Researchers at the CCR have worked on several projects related to community violence prevention strategies. Our ongoing work in Oakland is based on several of these previous projects, notably Boston’s Operation Ceasefire focused deterrence project. Focused deterrence strategies seek to change offender behavior by understanding underlying crime‐producing dynamics and conditions that sustain recurring crime problems, and by implementing a blended strategy of community mobilization, social service actions, and law enforcement. In 2012, the Ceasefire Oakland Partnership was launched to bring the Ceasefire strategy to Oakland. The Oakland project has three primary goals:
- Reduce gang-related shootings and homicides
- Decrease recidivism and incarceration rates of individuals participating in the intervention
- Strengthen police-community relations
We have been working with the Ceasefire Oakland Partnership to study the effects of the program on community outcomes, and consider how successful elements of the program might be expanded to other sites.

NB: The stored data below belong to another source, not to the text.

Gd12Co4GaAl (Immm)

The starting structure is that of Ho6Co2Ga (Immm), with Ho replaced by Gd, and the Ga on one of its sites replaced by Al.

Method
VASP relaxed the atoms and the lattice in PBE+U, with PBE PAW potentials (Al, Co, Ga_d, Gd), a 520 eV cutoff, Gaussian smearing of 0.1 eV, U = 6 eV on Gd f and 4×4×4 k-points along the computed cell's own vectors. The spins are collinear and spin–orbit coupling is left out, so no moment has an orbital part. An atom's moment is the part within a sphere round it, so the atoms' moments needn't add up to the cell's. In a test, such moments on V to Ni lay typically 0.2 to 0.4 μB from measured ordered moments.

Computing times, on virtual CPUs of a shared Intel Xeon server
Method | k-points | Work | Runs | Total CPU time
PBE+U (VASP) | 4×4×4 | 1 cell of 18 atoms, relaxed | 5 | 63 h
A total includes any relaxation, mostly from another method's geometry, and further runs for band edges, spin states, other properties or references, whose cells and meshes can differ.

The PBE+U formation energy is against the pure elements, each relaxed by the same method, and has no fitted corrections. In a test on known compounds, such values lay typically 0.05 eV per atom from measured enthalpies, and over 0.18 in one case of ten. It doesn't show whether the crystal is stable against other compounds.

Structure
The crystal is orthorhombic (Immm). Its 18-atom cell in POSCAR format:
Gd12Co4GaAl
1.0
-4.6923 4.8332 5.0695
4.6923 -4.8332 5.0695
4.6923 4.8332 -5.0695
Al Co Ga Gd
1 4 1 12
Direct
0.5 0 0.5
0.111 0.111 0
0.889 0.889 0
0.3365 0.5 0.8365
0.6635 0.5 0.1635
0 0.5 0.5
0.5677 0.2634 0.3043
0.4323 0.7366 0.6957
0.6738 0.4881 0.8143
0.3262 0.1404 0.8143
0.3262 0.5119 0.1857
0.6738 0.8596 0.1857
0.9591 0.2634 0.6957
0.0409 0.7366 0.3043
0.8173 0.2175 0.0348
0.1827 0.2175 0.4002
0.8173 0.7825 0.5998
0.1827 0.7825 0.9652

Spin moments in μB, in the same order of atoms:
PBE+U: −0.04 −0.72 −0.72 −0.69 −0.69 −0.04 7.04 7.04 7.04 7.04 7.04 7.04 7.04 7.04 7.01 7.01 7.01 7.01

Results
Net spin moment of the 18-atom cell: PBE+U gives 87.75 μB
Formation energy: PBE+U gives −0.205 eV/atom
Volume: PBE+U gives 25.55 Å³ per atom

In PBE+U the state given has antiparallel spins that don't cancel, and no gap or one of under 0.1 eV. Its spins started with sizes of 2.5 μB on Co and 7 μB on Gd. The crystal was first relaxed from a start with the spin of Gd opposed to those of the 3d metals, and one other pattern of signs was then tried at that geometry. That ended with much the same moments as the first. An order that wasn't tried may lie lower. The relaxation kept the symmetry of the atoms and their starting spins. Any distortions of under 0.02 Å were then averaged out.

Computed properties of Sr2HfLaO6 (Fm-3m)

This crystal was built from Sr2HfFeO6 (Fm-3m; itself made from Sr2ZrFeO6 by substitution) by replacing Fe by La.

Method
Structure relaxed by LDA in the program Quantum ESPRESSO. Relaxed separately: the machine-learned potential SevenNet-l3i5.

Computing times, on virtual CPUs of a shared server
Method | k-points | One run
LDA (Quantum ESPRESSO) | 8×8×8 | 3 min on 4 CPUs
LAK (VASP) | 8×8×8 | not given
SevenNet-l3i5 | n/a | 1 s on 1 CPU
One run is the wall time to compute the 10-atom cell from scratch, at fixed geometry with those k-points, plus any analysis of its bands, orbitals and charges, which differs between methods.

A machine-learned potential finds that this structure, once disturbed, distorts and gains at least 143 meV per atom. The density of states is a broadened average over interpolated bands, and can be 20% or more from the value at the Fermi level itself.

Structure
{"space_group": "Fm-3m (No. 225)", "abc_angstrom": [8.545, 8.545, 8.545], "angles": [90, 90, 90], "sites": [["O", "24e", 0, 0, 0.2634], ["La", "4a", 0, 0, 0], ["Sr", "8c", 0.25, 0.25, 0.25], ["Hf", "4b", 0, 0, 0.5]]}

Properties
Property | LDA | SevenNet-l3i5
Formation energy (eV/atom) | −3.161 | n/a
Volume per atom (Å³) | 15.60 | 16.87
Density of states at E_F (states/eV per atom) | 0.60 | n/a

It has no band gap in LDA, and the states at the Fermi level are mainly O p.

Stability
At 0 K, SevenNet-l3i5 finds it unstable, with imaginary vibration at the zone centre (down to 191i cm⁻¹).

Computed properties of Zr4Rh4SbAs3 (P-43m)

Zr4Rh4SbAs3 was built from ZrRhSb (F-43m) by replacing 75% of the Sb by As in an ordered pattern.

Structure relaxed by HSE06 in the program VASP. Relaxed separately: r2SCAN (VASP) and the machine-learned potential PET-MAD-S 1.6.

Computing times, on virtual CPUs of a shared AMD EPYC server
Method | k-points | One run
HSE06 (VASP) | 2×2×2 | 6 min on 6 CPUs
r2SCAN (VASP) | 4×4×4 | 2.9 min on 1 CPU
PET-MAD-S 1.6 | n/a | under 1 s on 1 CPU
One run is the wall time to compute the 12-atom cell from scratch, at fixed geometry with those k-points, plus any analysis of its bands, orbitals and charges, which differs between methods. Semilocal runs correct the energies, forces and stresses of HSE06 (VASP) for a coarse k-mesh, and a single run's time leaves them out.

Spin-orbit coupling is left out of the properties listed below, though the crystal holds Sb. The HSE06 k-mesh is coarse, which can put its gap about 0.1 eV off.

Property | Method and value
Band gap (eV) | HSE06 gives 1.65, r2SCAN gives 1.33
Formation energy (eV/atom) | HSE06 gives −1.295, r2SCAN gives −1.140, PET-MAD-S 1.6 gives −1.141
Volume per atom (Å³) | HSE06 gives 18.93, r2SCAN gives 19.24, PET-MAD-S 1.6 gives 19.34
Bulk modulus (GPa) | HSE06 gives 163, r2SCAN gives 156, PET-MAD-S 1.6 gives 147
Harmonic-mean electron mass (m_e) | r2SCAN gives 0.350
Harmonic-mean hole mass (m_e) | r2SCAN gives 0.35

In HSE06 the gap is indirect; the valence edge is mainly Zr d. GAM in the program VASP disagrees on the formation energy, giving −0.547 eV/atom.

At 0 K, PBEsol in the program Quantum ESPRESSO finds no imaginary vibration at the zone centre. Its HSE06 energy of mixing from ZrRhSb and ZrRhAs in the F-43m structure is +19 meV/atom.

data_Zr4Rh4SbAs3
_symmetry_space_group_name_H-M 'P-43m'
_symmetry_Int_Tables_number 215
_cell_length_a 6.102
_cell_length_b 6.102
_cell_length_c 6.102
_cell_angle_alpha 90
_cell_angle_beta 90
_cell_angle_gamma 90
loop_
_atom_site_label
_atom_site_fract_x
_atom_site_fract_y
_atom_site_fract_z
Zr1 0 0 0.5
Zr2 0.5 0.5 0.5
Rh1 0.2531 0.2531 0.7469
As1 0 0.5 0.5
Sb1 0 0 0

Crystal record: Cd5S2Se2Te (P1)

This crystal was derived from Cd5S2Se2Te (C2/m; itself made from CdSe by substitution) by rearranging the S and Se atoms into a pattern of space group P1.

PBEsol: plane-wave DFT, gave the structure
HSE06: hybrid DFT, at the PBEsol geometry

Computing times, on virtual CPUs of a shared Intel Xeon server
Method | k-points | One run
PBEsol | 5×4×4 | 5.6 min on 4 CPUs
r2SCAN | 5×4×4 | 2.4 min on 4 CPUs
HSE06 | 5×4×4 | 3.5 min on 16 CPUs
HSEsol | 5×4×4 | 3.8 min on 16 CPUs
One run is the wall time to compute the 20-atom cell from scratch, at fixed geometry with those k-points, plus any analysis of its bands, orbitals and charges, which differs between methods.

Spin-orbit coupling is left out of the properties listed below, though the crystal holds Te. The formation energy's elemental references include the S8 molecule.

The crystal is triclinic (P1). Its primitive cell in extended XYZ format, in Å:
20
Lattice="-6.672 1.9789 0.0077 -0.0075 7.8909 0.005 -1.8084 -1.9766 -8.5203" pbc="T T T"
S -3.561 1.968 -7.814
S -7.173 1.967 -6.024
S -1.071 5.89 -2.551
S -1.306 1.97 -2.457
Se -3.697 5.939 -7.72
Se -4.785 5.9 -0.785
Se -4.954 2 -0.767
Se -7.395 5.915 -5.976
Cd -6.355 2.004 -3.351
Cd -6.312 5.881 -3.28
Cd -2.194 5.959 -5.155
Cd -2.173 1.92 -5.126
Cd -5.423 0.117 -6.944
Cd -5.355 3.82 -6.899
Cd -0.058 5.894 -0.034
Cd -1.844 0.033 -8.485
Cd -3.075 7.967 -1.609
Cd -2.975 3.918 -1.598
Te -4.067 -0.002 -4.35
Te -4.429 3.948 -4.16

At 0 K, PBEsol finds no imaginary vibration at the zone centre.

Property | Method and value
Band gap (eV) | PBEsol gives 0.00, HSE06 gives 0.38
Formation energy (eV/atom) | PBEsol gives −0.451
Volume per atom (Å³) | PBEsol gives 22.42
Bulk modulus (GPa) | PBEsol gives 49

It has no band gap in PBEsol. r2SCAN in a DFT program disagrees on the formation energy, giving −0.623 eV/atom. The machine-learned potential MACE-MPA-0 has no result, as it relaxes the crystal to another structure.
Computed properties of Sr3Sc2O3S3 (Imm2)

This crystal was modelled from Sr3Al2O3S3 (Imm2; itself made from Sr3Fe2O6 by substitution) by replacing Al by Sc.

Method
PBEsol: plane-wave DFT (VASP), gave the structure
MACE-MPA-0: machine-learned potential, relaxed for itself

Computing times, on virtual CPUs of a shared server
Method | k-points | One run
PBEsol (VASP) | 7×7×7 | 4.4 min on 4 CPUs
MACE-MPA-0 | n/a | under 1 s on 1 CPU
One run is the wall time to compute the 11-atom cell from scratch, at fixed geometry with those k-points, plus any analysis of its bands, orbitals and charges, which differs between methods.

A machine-learned potential finds that this structure, once disturbed, distorts and gains at least 120 meV per atom. The formation energy's elemental references include the S8 molecule. In PBEsol, the conduction edge lies off the points of symmetry and was only roughly located, which at times puts the electron mass 10% or more off.

Structure
The crystal is orthorhombic (Imm2). Its primitive cell in POSCAR format:
Sr3Sc2O3S3
1.0
0 -4.0314 0
-4.727 0 0
2.3635 -2.0157 -11.7582
O Sc S Sr
3 2 3 3
Direct
0.8011 0.1989 0.3977
0.8815 0.6185 0.237
0.5699 0.9301 0.8602
0.8817 0.1183 0.2367
0.0962 0.9038 0.8076
0.2023 0.7977 0.5954
0.438 0.062 0.1241
0.0952 0.4048 0.8097
0.6996 0.3004 0.6007
0.3247 0.6753 0.3507
0.5099 0.4901 0.9802

Properties
Property | PBEsol | MACE-MPA-0
Band gap (eV) | 2.26 | n/a
Formation energy (eV/atom) | −2.424 | −2.449
Volume per atom (Å³) | 20.37 | 20.99
Harmonic-mean electron mass (m_e) | 1.712 | n/a
Harmonic-mean hole mass (m_e) | 0.55 | n/a

In PBEsol the gap is indirect; the valence edge is mainly O p and S p; the conduction edge is mainly Sc d.

Stability
At 0 K, MACE-MPA-0 finds it unstable, with imaginary vibration at the zone centre (down to 255i cm⁻¹).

Sn2VSSe5 (P3m1)

This crystal was built from Hf2VSSe5 (P3m1; itself made from HfSe2 by substitution) by replacing Hf by Sn.

How was it computed?
r2SCAN+D3(BJ): meta-GGA DFT (VASP), gave the structure
rev-vdW-DF2: plane-wave DFT (VASP), relaxed for itself
TM: meta-GGA DFT (VASP), at the r2SCAN+D3(BJ) geometry

Computing times, on virtual CPUs of a shared Intel Xeon server
Method | k-points | One run
r2SCAN+D3(BJ) (VASP) | 10×10×2 | not given
r2SCAN+D3(BJ) (GPAW) | 10×10×2 | 7.1 min on 8 CPUs
rev-vdW-DF2 (VASP) | 10×10×2 | not given
MS2 (VASP) | 10×10×2 | not given
TM (VASP) | 10×10×2 | not given
sX-LDA (VASP) | 6×6×1 | not given
PBEsol+DMFT (w2dynamics) | 10×10×2 | not given
One run is the wall time to compute the 9-atom cell from scratch, at fixed geometry with those k-points, plus any analysis of its bands, orbitals and charges, which differs between methods. DMFT's k-points and times are for primitive cells, which can have fewer atoms, and one run covers its bands and all the iterations of its loop.

A machine-learned potential finds that this structure, once disturbed, distorts and gains at least 10 meV per atom. r2SCAN+D3(BJ) tends to overstate a metal's moments. The formation energy's elemental references include the S8 molecule. TM is Tao and Mo's meta-GGA, which comes from an expansion of the density matrix. The density of states is a broadened average over interpolated bands, and can be 20% or more from the value at the Fermi level itself. The spins were started parallel, and another order may lie lower. A review of the runs doubts the density of states from r2SCAN+D3(BJ) (VASP), as the average over energy may be far from the value at the Fermi level itself, and can even change the other way.

What does the calculation predict?
Property | Method and value
Formation energy (eV/atom) | r2SCAN+D3(BJ) gives −0.541, rev-vdW-DF2 gives −0.428
Spin moment per atom (μB) | r2SCAN+D3(BJ) gives 0.11, rev-vdW-DF2 gives 0.13, TM gives 0.11
Volume per atom (Å³) | r2SCAN+D3(BJ) gives 23.89, rev-vdW-DF2 gives 23.70
Density of states at E_F (states/eV per atom) | r2SCAN+D3(BJ) gives 0.29, rev-vdW-DF2 gives 0.47, TM gives 0.38

It has no band gap in r2SCAN+D3(BJ), and the states at the Fermi level are mainly V d and Se p. The hybrid HSE06+D3(BJ) in the program VASP has no result, as it failed a test of convergence. Dynamical mean-field theory (PBEsol+DMFT in w2dynamics; U = 4.9 eV and J = 0.64 eV on V d; a static U of 3 eV on S p and 3 eV on Se p) describes the paramagnet at 600 K. Such results depend on U and J, and some true Mott insulators stay metals. The paramagnet is a metal whose quasiparticles are damped, so its mass enhancement is rough. It has a mass enhancement of 2.3 and unscreened d moments of up to 1.3 μB.

Where are the atoms?
The crystal is trigonal, P3m1 (No. 156), with a = 3.719 Å, c = 17.947 Å. Its sites are S 1b (1/3, 2/3, 0.7355); V 1a (0, 0, 0.6737); Se 1c (2/3, 1/3, 0.2535), 1b (1/3, 2/3, 0.0796), 1c (2/3, 1/3, 0.5917), 1b (1/3, 2/3, 0.4329), 1c (2/3, 1/3, 0.9002); Sn 1a (0, 0, 0.9898), 1a (0, 0, 0.3432).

Our quasi-experimental evaluation findings suggest that the Oakland Ceasefire strategy was effective in reducing fatal and non-fatal shootings in the city. The Oakland Ceasefire strategy generated reductions in shootings in treated neighborhoods and by treated gangs relative to shootings in untreated neighborhoods and by untreated gangs, respectively. We continue to collect data to understand the effects of this strategy on individual recidivism and victimization as well as police-community relations.